Two famed choral traditions met in a school auditorium in Johannesburg Monday night, as the Minnesota Chorale and the Gauteng Choristers prepare for what is likely to be a historic concert in Soweto on Friday.
Minnesota Chorale artistic director Kathy Saltzman Romey called the group to order and set about arranging the singers: Everyone sat in their vocal sections — sopranos, altos, tenors and basses — but Chorale members alternated with Choristers.
That wasn't just a question of mixing seats, Gauteng Choristers conductor Sidwell Mhlungo said.
"The textures of the voices are different, so that's the first thing that we need to work on," he said, "to get a proper blend of the choirs, so you have a homogeneous sound coming through."
• Full coverage: The Minnesota Orchestra's South Africa tour
The Gauteng Choristers are internationally acclaimed, and one of three South African choirs to perform at the funeral of President Nelson Mandela in 2013. The Minnesota Chorale will join the Minnesota Orchestra Friday as its first-of-its-kind tour of South Africa culminates in a concert at Regina Mundi, a Soweto church that played a significant role in the country's struggle during — and after — apartheid.
South Africa is a country with 11 official languages, and the combined choirs tackled several of them, together, Monday. Mhlungo led the group through "Ruri," a creation song written in Sesotho by South African composer Michael Mosoeu Moerane.
He also took them through the next song, "Bawo Thixo Somandla" by Archibald Arnold Mxolisi Matyila, which became a popular protest song against apartheid in the 1980s.
The added challenge, this time, was that it comes with movement. It also involves the characteristic clicking used in Xhosha, one of the country's official languages. With the help of their new South African singing partners, the Minnesota Chorale members became dancers.
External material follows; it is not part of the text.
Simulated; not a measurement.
{"formula": "Cs2HgSe2", "space_group": "Pbam", "property": "relaxed structure and ground state", "method": {"name": "LAK", "program": "VASP 6.6.1", "in_general": "The crystal is relaxed with density functional theory in VASP, a plane-wave PAW code, using LAK, a meta-GGA functional, with spin. DFT starts from a learned potential's guess (PET-MAD or PET-OMat) where that lies near the starting structure, and from the starting structure too where the guess goes far. A few collinear magnetic orders are tried wherever a moment survives, and the relaxation keeps the starting symmetry unless such an order lowers it. All this is at 0 K, for perfectly ordered crystals, without zero-point energy, spin–orbit coupling, a Hubbard U or long-range dispersion forces. VASP gives the energies, forces and stresses, and our own optimiser moves the atoms and the cell, with the stress corrected for the finite cutoff."}, "values": {"volume_Å3_per_atom": 42.42, "density_g_per_cm3": 4.89, "formation_energy_eV_per_atom": -0.993, "band_gap_eV": 2.24, "least_direct_gap_eV": 2.27, "magnetic_order": "none"}, "structure": {"cell": {"a": 8.373, "b": 10.507, "c": 4.822}, "sites": [["Cs", "4g", 0.1071, 0.3349, 0], ["Hg", "2b", 0, 0, 0.5], ["Se", "4h", 0.2318, 0.5966, 0.5]], "relaxed_in": "LAK", "starting_structure": "a measured one from the Crystallography Open Database", "before_relaxation": {"space_group": "Pbam", "cell": {"a": 8.185, "b": 10.33, "c": 4.711}, "sites": [["Cs", "4g", 0.1078, 0.3331, 0], ["Hg", "2b", 0, 0, 0.5], ["Se", "4h", 0.2302, 0.5944, 0.5]]}}, "measured": ["Measured at 100 K: a = 8.185 Å, b = 10.330 Å and c = 4.711 Å (Donsbach and Dehnen, Inorganic Chemistry Frontiers, 2016; COD 4349600). The relaxed volume is 6.5% larger. In the measured cell, the relaxed fractional coordinates put every atom within 0.03 Å of its measured place."], "notes_on_the_results": {"notes": ["Relaxed Cs₂HgSe₂: space group Pbam, 10 atoms in the primitive cell, 42.42 Å³ per atom, 4.89 g/cm³", "Neighbours: Cs has 6 Se (2 at 3.73, 2 at 3.79 and 2 at 3.80 Å) [CsSe₆ trigonal prism]. Hg has 2 Se at 2.46 Å (180° apart). Se has 1 Hg at 2.46 Å and 6 Cs (2 at 3.73, 2 at 3.79 and 2 at 3.80 Å). The shortest Cs–Cs distance is 3.91 Å.", "Formation energy: −0.993 eV per atom, from bcc Cs (space group Im-3m), fcc Hg (space group Fm-3m, not its usual form) and trigonal Se (space group P3_121).", "Magnetism: no moments survive from a start with parallel spins.", "Band gap (LAK): 2.24 eV, indirect, from a point near k = (0.39, 0, 0) to Γ. At their nearest, the two edges' k-points lie 0.29 Å⁻¹ apart. The least direct gap is 2.27 eV, at Γ. Here k is in the reciprocal axes of the conventional cell."]}, "run_times": {"this_calculation": ["VASP, LAK single point (10 atoms, 12 k-points, spin-polarised, light settings): 6.6 min on 4 vCPUs (AMD EPYC).", "The learned potential PET-OMat, finite-difference Hessian to precondition DFT's relaxation, 2 runs (10 atoms): 8 to 10 s each on 4 vCPUs (AMD EPYC).", "VASP, LAK relaxation (10 atoms, 12 k-points, 4 steps): 6.5 min on 4 vCPUs (Intel Xeon).", "VASP, LAK relaxation (10 atoms, 54 k-points, 3 steps): 3.1 min on 16 vCPUs (AMD EPYC).", "VASP, LAK single point with band energies (10 atoms, 24 k-points, bands at 85 k-points): 18 min on 4 vCPUs (Intel Xeon).", "Together these used 2.9 vCPU-hours."]}}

The challenge turned around with the next piece, Beethoven's "Ode to Joy."
The Chorale's Romey carried them through it. "I think the power of the Gauteng Choristers is AMAZING!" she said. "And just the richness of the sound! So beautiful."
Chorister Buyi Masikane said singing in German was a challenge, particularly because she didn't understand the nuances of the words. Sitting next to her, Chorale member Debbie Richman laughed — she faced the same problem, too, she said — with Beethoven and with songs in Xhosa.
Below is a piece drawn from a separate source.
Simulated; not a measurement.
{"formula": "CaYNi2Al4", "space_group": "Amm2", "property": "electric field gradients and quadrupole couplings", "method": {"name": "r²SCAN", "program": "our DFT code", "known_error": "In our tests on 74 crystals, 83 quadrupole couplings of various elements lay typically 10% from the measured ones, and within 25% four times in five, though small ones can be far off."}, "notes": ["The gradients are for atoms at rest. Vzz is the tensor's principal value of largest size. A coupling is the size of eQVzz/h, for the isotope's tabulated quadrupole moment Q (Stone, IAEA, INDC(NDS)-0833, 2021). A site's number counts its element's sites in the structure's order."], "caution": "Some of these results are doubtful; see the notes after them.", "values": {"sites": {"Ca": {"Vzz_1e21_V_per_m2": -2.83, "asymmetry": 0.62, "isotope": "43Ca", "quadrupole_coupling_size_MHz": 2.79, "highest_NQR_line_MHz": 0.573}, "Y": {"Vzz_1e21_V_per_m2": -8.49, "asymmetry": 0.93}, "Ni1": {"Vzz_1e21_V_per_m2": -1.9, "asymmetry": 0.12, "isotope": "61Ni", "quadrupole_coupling_size_MHz": 7.45, "highest_NQR_line_MHz": 3.73}, "Ni2": {"Vzz_1e21_V_per_m2": -1.74, "asymmetry": 0.57, "isotope": "61Ni", "quadrupole_coupling_size_MHz": 6.81, "highest_NQR_line_MHz": 3.58}, "Al1": {"Vzz_1e21_V_per_m2": 2.57, "asymmetry": 0.23, "Vzz_axis": "along c", "isotope": "27Al", "quadrupole_coupling_size_MHz": 9.1, "highest_NQR_line_MHz": 2.7}, "Al2": {"Vzz_1e21_V_per_m2": 2.2, "asymmetry": 0.0, "Vzz_axis": "at 67° to its shortest bond (to Ni)", "isotope": "27Al", "quadrupole_coupling_size_MHz": 7.8, "highest_NQR_line_MHz": 2.34}}}, "structure": {"cell": {"a": 6.955, "b": 4.029, "c": 10.326}, "sites": [["Ca", "2a", 0, 0, 0], ["Y", "2b", 0.5, 0, 0.11], ["Ni", "2a", 0, 0, 0.2716], ["Ni", "2b", 0.5, 0, 0.8366], ["Al", "4c", 0.1942, 0, 0.7221], ["Al", "4c", 0.3082, 0, 0.3887]], "relaxed_in": "r²SCAN", "starting_structure": "a calculated one from the Open Quantum Materials Database"}, "ground_state": {"method": "r²SCAN", "program": "our DFT code", "energy_above_hull_meV_per_atom": 9, "magnetic_order": "none"}, "notes_on_the_results": {"notes": ["By Löwdin's projections, Al1's p orbital along the axis of Vzz holds 0.76 electrons, and the two across it 0.84 each on average; Al2's p orbital along the axis of Vzz holds 0.78 electrons, and the two across it 0.83 each on average. These counts move charge from anions to cations, so they compare only between sites with like neighbours, and to about 0.03 electron. In our tests an imbalance of under 0.2 electron followed the gradient poorly.", "The gradient at Ni1 and Ni2 is less sure than the known error says. In our repeats of gradients over 0.3 × 10²¹ V/m² that passed our other checks, our DFT code's and VASP's sizes differed by over a quarter at 17 of 48 sites of Ni and 12 of 44 of Ir, against 4% of all others.", "At Ca, Y, Ni1 and Ni2, a coarser mesh of k-points may change the gradient by up to a quarter, or by 0.04 × 10²¹ V/m² where it is small.", "Where the asymmetry is near 1, Vzz's sign and axis say little."]}, "run_times": {"this_property": ["Our DFT code, r²SCAN single point with electric field gradients, 2 runs (8 atoms): 19 s (1,344 k-points) and 32 s (2,560 k-points) on 16 vCPUs (AMD EPYC).", "Our DFT code, r²SCAN single point (8 atoms, 600 k-points): 38 s on 4 vCPUs (AMD EPYC).", "Together these used 16 vCPU-minutes."]}}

But with the choirs embedded together, standing side by side, she said, they're learning quickly from each other.
"You know, I was listening to her, because I would then hear how she said [things], and it's like, 'That's not right' and I would fix [what I was singing]. And that is really helpful in real time," Richman said.
The choirs have two more days of rehearsals, including one with the full Minnesota Orchestra under the baton of Osmo Vanska. Masikane said she can't wait for their performance, which will be broadcast Friday on Classical MPR in Minnesota at 7 p.m. Central time.
"It's going to be lit!" she said. "That's how we say it in South Africa: It's going to be lit!"
But before that, it's back to Beethoven.